Friday, August 27, 2010

Nudity and Censorship

The Golden Mean
I found an interesting article on Yahoo! Canada regarding a particular book being banned in Western Canada, specifically The Golden Mean by Annabel Lyon. While I normally expect books to be banned based on actual content within the text, this book was banned not for the content of the book, but for the photograph on the cover. Now, the cover I show here is the U.S. cover, in which the boy on the horse is wearing a loin cloth of sorts. On the Canadian cover, which you can take a peek at here, the boy is wearing nothing but his birthday suit while plastering himself across the horse's body. The banning itself is only on Western Canadian ferries,which are owned by the government of the province British Columbia.

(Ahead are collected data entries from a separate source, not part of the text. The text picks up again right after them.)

Calculated properties

When AuNaSnZn2 in I4mm, no. 107 is calculated with HISS, the density of states within about 0.2 eV of the Fermi energy is 0.374 states/eV per atom.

| formula | space group | system | measured | method | remark | result |
|---|---|---|---|---|---|---|
| chromium(III) borate (CrBO3) | R-3c | - | - | DFT-PBEsol | - | max. atomic spin moment ms 2.832 Bohr magnetons |
| vanadium ditelluride (VTe2) | - | nanosheet, +2.25% in-plane uniaxial strain perpendicular to the shortest lattice vector | - | DFT-PBE | - | max. atomic spin moment ms 1.072 Bohr magnetons; strain energy per atom 2.254 meV atom⁻¹; uniaxial stress as force per unit width (positive for tension) 0.752 N/m |
| Sr3Cr2InO8 | Pmm2 | - | - | PBE+U | - | max. atomic spin moment ms 2.540 Bohr magnetons |
| CdMnCl4 | - | nanosheet, uniaxially strained in-plane by +2%, normal to a shortest lattice vector, remaining dimensions unchanged | - | DFT-HSE06 | - | max. atomic spin moment ms 4.574 Bohr magnetons |
| Cr3Tl2Se6O18 | P1 | - | - | DFT-r2SCAN | - | max. atomic spin moment ms 3.610 Bohr magnetons |
| GdRuSn | Pnma | - | - | PBE+U | - | max. atomic spin moment ms 6.940 Bohr magnetons |
| Na2MgMn3O8 | R-3m | - | - | DFT-r2SCAN | - | max. atomic spin moment ms 2.980 Bohr magnetons |
| ordered MnS0.5Se0.5 | R-3m | - | - | DFT-PBE | - | max. atomic spin moment ms 3.992 Bohr magnetons |
| CsNiSn3O8 | Cm | - | - | PBE+U | - | max. atomic spin moment ms 1.500 Bohr magnetons |
| cubic perovskite KMnF3 | Pm-3m | spins ferromagnetic | KMnF3 (perovskite, Pm-3m): ordered moment 5.1 μB (for Mn, neutron diffraction) | rev-vdW-DF2+U | - | max. atomic spin moment ms 4.684 Bohr magnetons |
| Rb4Cr5O12 | P1 | - | - | PBE+U | - | max. atomic spin moment ms 2.960 Bohr magnetons |
| Cs2CrMnF10 | Pmc21 | - | - | PBE+U | - | max. atomic spin moment ms 2.950 Bohr magnetons |
| Nb3TiO8 | C2/m | - | - | rSCAN | doubtful | max. atomic spin moment ms 0.545 Bohr magnetons |
| vanadium monoxide (VO) | R-3m | - | - | DFT-PBE | - | max. atomic spin moment ms 1.887 Bohr magnetons |
| Ba2TiVS6 | P-3m1 | +2% (0001) biaxial strain, out-of-plane dimension fixed | - | DFT-r2SCAN | - | max. atomic spin moment ms 0.575 Bohr magnetons |
| Bi2V2O7 | Fd-3m | - | - | DFT-r2SCAN | - | max. atomic spin moment ms 1.100 Bohr magnetons |
| AgCrSeTe | R3m | +1.5% isotropic strain within the (0001) plane | - | DFT-PBE | - | max. atomic spin moment ms 2.791 Bohr magnetons |
| ScLaBiFeO6 | R3 | - | - | DFT-HSE06 | - | max. atomic spin moment ms 4.185 Bohr magnetons |
| Mg2FeNi3O8 | R-3m | - | - | DFT-r2SCAN | - | max. atomic spin moment ms 3.940 Bohr magnetons |
| CrN | I4/mmm | - | CrN (NaCl type): ordered moment 2.4 μB (for Cr, low temperature, neutron diffraction) | DFT-PBE | - | max. atomic spin moment ms 2.065 Bohr magnetons |
| LiAgCrF6 | P-31c | - | - | DFT-r2SCAN | - | max. atomic spin moment ms 2.730 Bohr magnetons |
| La2TiBiO6 | R3 | at 4 GPa | - | DFT-PBEsol | - | max. atomic spin moment ms 0.095 Bohr magnetons |
| Ag2CoBi | Fm-3m | lattice fixed to that of Ag2CoSn | - | DFT-PBEsol | - | max. atomic spin moment ms 1.377 Bohr magnetons |
| LiVF4 | I41md | +3.6% (100) biaxial strain, out-of-plane dimension fixed | - | DFT-PBEsol | - | max. atomic spin moment ms 1.503 Bohr magnetons; strain energy per atom 12.05 meV atom⁻¹; ⟨σ∥⟩ (tension positive) 4.590 GPa |
| sarcopside-type Ni3P2O8 | P21/c | - | - | DFT-r2SCAN | - | max. atomic spin moment ms 1.720 Bohr magnetons |
| ordered W0.5Mo0.5VO5 | P-4 | - | - | DFT-PBEsol | - | max. atomic spin moment ms 0.549 Bohr magnetons |
| NiPdPt2Co4O8 | C2/m | - | - | DFT-PBE | doubtful | max. atomic spin moment ms 0.510 Bohr magnetons |
| MnVS3 | C2/m | - | - | DFT (LDA) | - | max. atomic spin moment ms 3.601 Bohr magnetons |
| Rb2K2Co3O5 | P-1 | - | - | DFT-r2SCAN | - | max. atomic spin moment ms 2.520 Bohr magnetons |
| LaBiFe2O6 | R3 | - | - | DFT-HSE06 | - | max. atomic spin moment ms 4.043 Bohr magnetons |
| Sc2FeIr5B2 | P4/mbm | - | - | DFT-PBE | - | max. atomic spin moment ms 3.130 Bohr magnetons |
| Sr2HfMnO6 | P4/mmm | - | - | RPBE | not the ground state | max. atomic spin moment ms 2.736 Bohr magnetons |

So this means the books are simply not stocked in the gift shops. Technically speaking, I'm sure LOTS of other books are not stocked in these gift shops, too, but this one got special attention because of the prestige the book has garnered. "Lyon's fictional account of Aristotle as tutor to Alexander the Great won Canada's prestigious 2009 Rogers Writers' Trust first prize, and was a finalist in Canada's two other largest literary awards, the Giller Prize and the Governor General's Award."

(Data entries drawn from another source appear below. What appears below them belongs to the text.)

Simulation summary

In$_{8}$Mg$_{4}$SbAs$_{3}$ (space group Cm, monoclinic); PBEsol; average distance from Sb to its 7 nearest neighbors: 3.004 angstrom; average distance from As to its 7 nearest neighbors: 2.848 angstrom
In$_{4}$Mg$_{2}$SbAs (space group Cc, monoclinic); PBEsol; average distance from Sb to its 7 nearest neighbors: 3.087 angstrom; average distance from As to its 7 nearest neighbors: 2.859 angstrom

Computed values

ScAl3N4 in Pm-3m, +2% uniaxial strain along [110] by PET-MAD-S 1.6 (machine-learned potential) → cell volume per atom 9.3 Å³ per atom
ordered Ba0.5Sr0.5TiO3 in Fm-3m, No. 225, biaxially strained by +1.5% in the (111) plane by rigid-ion Morse (force field) → strain energy 6.366 meV per atom, average in-plane normal stress (+ tensile, − compressive) 5.311 GPa
TaWRh3Co3 in P-4m2, No. 115 by DFT-PBE → E_f -0.28 eV/atom
Pd3AlPb2Br2 in Imm2 by r2SCAN+rVV10 (remark: doubtful: it includes the strain energy of another functional's geometry) → E_f -0.39 eV/atom
Ba2AlNbO6 in P4/mmm, No. 123 by GW (G₀W₀@PBE) → calculated lowest direct bandgap 2.319 eV
LiAsCr4O8 in I-4m2 by DFT-PBEsol → cell volume per atom 10.4 Å³ per atom
CoNi3 in P63/mmc by MEAM (force field) → E − E(R-3m) 16.77 meV per atom
ordered Sn0.5Ge0.5O2 in P321, No. 150, under an applied pressure of 2 GPa by PBE0@PBE → calculated energy band gap 4.66 eV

My personal opinion on this incident? I'm a bit torn as to which "side" to pick. On one side, I really don't care for book banning, period. But on the other side, I remember working in a bookstore, and the hoops we would have to jump through to make every customer happy. My guess is that someone found the book in one of those gift shops and complained, and the complaint spiraled out of control. Book covers that could be classified as "soft porn" were not an uncommon occurrence in the bookstore. If there was only one or two copies, we generally did not worry about it, since it would only be spined anyways, and the average customer's gaze would pass right over it. If a less-than-appealing book cover was supposed to be featured somewhere prominent within the store, we generally tried to put it in the least prominent location and replace it as soon as something else came up that could be classified as "more important." With some genres, such as romance, sexuality, or even adult manga, we would have to "police" the areas on busy days for underage teens. And yes, I have even had to card a few to get them away from the "adult" books - not my favorite part of the job.
I also have to wonder what the publishers were thinking with putting nudity on the cover - they had to have known that it would reduce the selling potential of the book, since obviously people do still judge a book by its cover. But the topic of how book covers are designed is a whole other can of worms that I'll save for another time.

Where do you stand on this particular case of book banning?